The Venerable Martyr Nikon was born at Neapolis (Naples) in Italy. His father was a pagan, and his mother a Christian. He was not baptized, but his mother secretly instructed him in the tenets of Christianity. Nikon was still a pagan when he reached adulthood. He served as a soldier, and showed unusual courage and strength.

Once, Nikon and his military company were surrounded by enemies. In deadly peril, he remembered the Christian precepts of his mother and, signing himself with the sign of the Cross, he prayed to God saying, "Lord Jesus Christ help me," vowing to be baptized if he were saved. Filled with unusual strength, he killed many of the enemy with his sword and spear, and put the rest to flight.

He managed to return home, giving thanks to God for preserving his life. With the blessing of his mother, he set off in search of a priest. This was no easy thing to do in a time of persecution. Nikon took a ship to Byzantium, and on the way landed on the island of Chios. He went up on a high mountain and spent seven days in fasting, vigils and prayer, entreating the Lord to help him.

An angel of God appeared to Nikon there, who gave him a staff and instructed him to go to the sea where he would find a boat. Finding a boat there, he sailed for two days and arrived at Mount Ganos, where many monks were hidden, headed by Theodosios the Bishop of Cyzicus. Nikon was taken to the cave of the Bishop, where he was catechized in the faith of Christ, and from him he received both the Mysteries of Baptism and the Eucharist. After three years of living in asceticism in a cave, the Bishop received a revelation from an angel to ordain Nikon a Presbyter and afterwards a Bishop. As a Bishop he was to move Sicily with all 190 monks.

Bishop Theodosios obeyed the angel, and then died after he had entrusted the 190 monks to Saint Nikon. After he buried Bishop Theodosios, Saint Nikon sailed first to Mytilene, and from there to Sicily with the brethren, and by doing this they were saved from approaching barbarians.

By God's grace, Bishop Nikon came to his native city Neapolis. He found his mother still alive, and he remained with her for the final day of her life. His mother collapsed on his chest with tears of joy and kissed him. Making a prostration to the ground, she said, "I give thanks to You, O Lord, for You have permitted me to see my son as a monk, and as a bishop. Now, my Lord, hear Your servant, and receive my soul." When she had finished this prayer, the righteous woman died. Those present glorified God and buried her with psalmody.

Rumors of Nikon's arrival spread through the city, and ten soldiers, his former companions, came to see him. After conversing with the Saint they believed and were baptized, and went with him to Sicily as members of the brotherhood. Having arrived on the island, Nikon settled with the monks in a desolate area of the mountain in Taormina.

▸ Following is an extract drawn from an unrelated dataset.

crystal	system	method	remark	initial-state ΔBE(O 1s) vs. the O mean in the defect-free film [eV]	initial-state O 1s core-level binding energy shift relative to the same atom in the defect-free structure [eV]
non-crystalline InGaZnO4 formed by cooling at 3 kelvin per picosecond	O atom (neighbours Ga at 1.80 Å (which has 4 O), Zn at 1.94 Å (4 O), Zn at 1.99 Å (5 O); 3.3 Å from the defect) at an O vacancy (charge 0; the missing O was bonded to 2 In, 1 Ga and 1 Zn; nearest metals Ga at 1.5 Å, Zn at 1.8 Å, In at 2.0 Å, In at 2.5 Å and Zn at 3.3 Å)	DFT-r2SCAN	not checked against measurements; a learned potential made the glass; with the core hole its sign may differ	-0.33	-0.31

Many years passed, and Quintilian, the governor of Sicily, was informed that Bishop Nikon was living nearby with many monks. All 199 monks were seized and beheaded, but they left Saint Nikon alive in order to torture him.

They stretched out his body and tied him by his hands and feet, and burned him with torches, yet he remained unharmed. They tied him to the tails of wild horses to be dragged over the ground, but the horses would not budge from the spot. They cut out the Saint's tongue, struck him in the face with a stone, threw him off a high cliff, and finally beheaded him. The body of the Hieromartyr Nikon was left in a field to be eaten by wild beasts and birds.

A certain shepherd, possessed by an evil spirit, went to that place, and finding the body of the Saint, he immediately fell to the ground on his face. The unclean spirit, vanquished by the power of the Saint, had thrown him to the ground and gone out from him with a loud shriek: "Woe is me, woe is me, where can I flee from Nikon?"

The healed shepherd related this to the people. The Bishop of the city of Messina also learned of this, then he and his clergy buried the bodies of Saint Nikon and his disciples.


Apolytikion in the Fourth Tone
Having conquered the crafty one by thine asceticism thou didst become a rule and model to thy disciples by thy holy life, O Father Nikon. With them thou didst contend for the Faith in the West. You have all attained to glory in heaven.

Kontakion in Plagal of the Fourth Tone
Of like discipline with ascetics, and rivaling holy Athletes in zeal, O steadfast and venerable Martyrs, you were offered to the Lord through martyrdom. For you had as your sure guide the glorious Nikon. Fighting together with him you sang: Alleluia.